The headlines Thursday (Feb. 29) trumpet the fact that inflation rose in January at the rate most people expected — by 3% month on month.
The Personal Consumption Expenditures (PCE) price index is parsed by Wall Street and by the Federal Reserve in mulling when, and by how much, interest rates might be cut in the months ahead, if at all. And at this writing, stocks have opened higher, by about 0.5%.
Inflation, as measured year on year, has now slowed to 2.4%, as a headline reading, below the 3% level that’s been a psychological benchmark of sorts — and it’s within sight of the roughly 2% level that the Fed tends to target when it’s looking at cutting rates.
But digging into the numbers reveals some puts and takes, where consumers seem to be taking a break, so to speak, from spending at the register.
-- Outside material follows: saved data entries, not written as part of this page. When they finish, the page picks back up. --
Task: estimate the MACE-MPA-0 (machine-learned potential) result for Zr$_{4}$SnC$_{2}$Se (P$\bar{6}$m2).
Answer: elastic constant C44 94.41 GPa, Poisson's ratio (Hill average) 0.249, longitudinal speed of sound in a polycrystal 6.133 km/s, transverse speed of sound in a polycrystal 3.547 km/s and elastic Debye temperature 453.3 K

Computed values

DFT-r2SCAN predicts that monoclinic VNbSi4 (P2, no. 3) has a formation energy of -0.47 eV per atom.

r2SCAN+rVV10 predicts that monoclinic Mg2Cs2Te2Se (C2/m, no. 12) has a volume of 37.2 Å³ per atom.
DFT results

Calculations on tetragonal ordered Hf₂Al₀.₅Ga₀.₅ in I422 with RPBE (remark: doubtful: it includes the strain energy of another functional's geometry) yield an energy of mixing ΔE_mix (reference states: Hf₂Ga and Hf₂Al, both in space group I4/mcm) of -0.564 meV/atom.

The release by the Bureau of Economic Analysis shows that personal income was up 1%, disposable personal income increased 0.3% (outpaced by inflation) and spending was down 0.1%. In the latter metric, notably, per the data, spending on food was up 0.5% even as overall consumer spending slipped overall. Prices for services increased 0.6% and prices for goods decreased 0.2%.
The personal saving rate in the most recent month was 3.8%, a slight bump from the 3.7% seen in December but below the 4.8% rate that had been seen as recently as this past summer.
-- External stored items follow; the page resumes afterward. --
Simulation summary

At the ωB97X-D3(BJ) level, the ligand-exchange pathway from ZrF₄ + AlCl₃ to ZrClF₃ + AlCl₂F in the gas phase shows a Zr-Cl distance (new bond, first product) of 2.34 angstrom, a Mayer bond order between the newly bonded Zr and Cl atoms in the first product of 1.04, a Hirshfeld atomic charge of zirconium in product 1 of 0.96 e, an Al-F bond length in the second product (bond formed by the reaction) of 1.64 angstrom, a Mayer's bond order for the new aluminum-fluorine bond in the second-listed product of 1.15 and a Hirshfeld charge on Al in the second product of 0.64 e.

At the ωB97X-D3(BJ) level, the ligand-exchange pathway from ZrCl₄ + BH₃ to ZrHCl₃ + BH₂Cl in the gas phase shows a reacting Zr-Cl bond length in reactant 1 of 2.31 angstrom, a Mayer bond order in reactant 1 of the Zr–Cl bond involved in the reaction of 1.12, a Hirshfeld stockholder charge of the first reactant's zirconium atom of 0.63 e, a r(B-H) for the reacting bond of reactant 2 of 1.20 angstrom, a MBO of the reacting B–H bond in reactant 2 of 0.98 and a q(B) (Hirshfeld, second reactant) of 0.18 e.

At the ωB97X-D3(BJ) level, gaseous ZrCl(OEt) (name: chloro(ethoxo)zirconium) (remark: a ground state's spin is unsure) shows a Zr-Cl internuclear distance of 2.384 angstrom, a Zr-O internuclear distance of 1.909 angstrom and a θ(Cl–Zr–O) of 142 deg.

At the ωB97X-D3(BJ) level, the ZrCl₄ + SiHCl₃ → Zr(SiCl₃)Cl₃ + HCl silylation transition state in the gas phase (singlet PES) shows a breaking Zr–Cl bond length of 2.64 angstrom, a Mayer bond order of the breaking Zr–Cl bond of 0.50, a breaking H–Si bond length of 1.97 angstrom, a Mayer bond order of the breaking H–Si bond of 0.23, an incipient Zr–Si bond distance of 2.80 angstrom and a MBO(Zr···Si) for the bond being formed of 0.52.

At the ωB97X-D3(BJ) level, gaseous ZrCl3(SMe)⁻ (doublet, anion of: trichloro(methanethiolato)zirconium) shows a center-to-ligand Zr-Cl separation of 2.431 angstrom, a Zr-S internuclear distance of 2.431 angstrom, a minimum bond angle θ(Cl–Zr–Cl) of 103 deg, a largest Cl–Zr–Cl bond angle of 125 deg, a minimum Cl-Zr-S angle of 102 deg and a maximum Cl-Zr-S angle of 125 deg.

According to PBE0-D3(BJ), gaseous ZrCl4(NMe3) has a Zr-Cl bond distance, center to ligand of 2.354 angstrom, a Zr-N bond distance, center to ligand of 2.501 angstrom, an intrinsic atomic orbital charge on the central Zr of 1.28 e and a q_Bader(Zr), central atom of 2.41 e.

At the PBE0-D3(BJ) level, gaseous ZrCl3(OtBu) shows a Zr-Cl bond distance, center to ligand of 2.347 angstrom, a Zr-O bond distance, center to ligand of 1.856 angstrom, an intrinsic atomic orbital charge on the central Zr of 1.36 e and a q_Bader(Zr), central atom of 2.44 e.

According to ωB97X-D3(BJ), the gas-phase ligand exchange ZrCl4 + Zn(C2H5)2 → Zr(C2H5)Cl3 + Zn(C2H5)Cl has a reacting Zr-Cl bond length in reactant 1 of 2.31 angstrom, a Mayer bond order in reactant 1 of the Zr–Cl bond involved in the reaction of 1.12, a Hirshfeld stockholder charge of the first reactant's zirconium atom of 0.63 e, a r(Zn-C) for the reacting bond of reactant 2 of 1.96 angstrom, a MBO of the reacting Zn–C bond in reactant 2 of 0.97 and a q(Zn) (Hirshfeld, second reactant) of 0.48 e.

According to ωB97X-D3(BJ), the transition state of the gas-phase protolysis ZrCl4 + HI → ZrCl3I + HCl (singlet path) has a breaking Zr–Cl bond length of 2.54 angstrom, a Mayer bond order of the breaking Zr–Cl bond of 0.66, a breaking H–I bond length of 1.85 angstrom, a Mayer bond order of the breaking H–I bond of 0.52, an incipient Zr–I bond distance of 2.94 angstrom and a MBO(Zr···I) for the bond being formed of 0.60.

According to PBE0-D3(BJ), gaseous ZrCl4(SMe2) has a Zr-Cl bond distance, center to ligand of 2.341 angstrom, a Zr-S bond distance, center to ligand of 2.805 angstrom, an intrinsic atomic orbital charge on the central Zr of 1.22 e and a q_Bader(Zr), central atom of 2.38 e.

In part the continued pressure on the saving rate is due to the boost in personal interest payments — which of course includes credit card debt. In January, personal interest payments totaled $573.4 billion, up from the $563.5 billion in December and leagues above the $500 billion recorded this past June.
The data for January indicate that inflation may be cooling, albeit at a pace that’s not enough to push consumers to feel more confident about spending more in the aisles or online to get items into their baskets or at the doorstep — i.e., at least in January, they’d likely shifted a bit to services and to keep putting food on the table.
PYMNTS Intelligence reported in the middle of February that consumers’ expectations regarding inflation are easing at least a bit.
The percentage of consumers anticipating ongoing inflation in retail prices in the next 12 months decreased from 64% in January 2023 to 57% in January 2024, despite surges in inflationary concerns in mid-2023. But, as we note, that still represents a significant majority, and caution around spending is showing up in the government’s official data. Separate data corroborates this, as the Census Bureau reported that January notched an 0.8% slide in retail sales. That was worse than estimates, where consensus had looked for a 0.3% decline from December’s levels.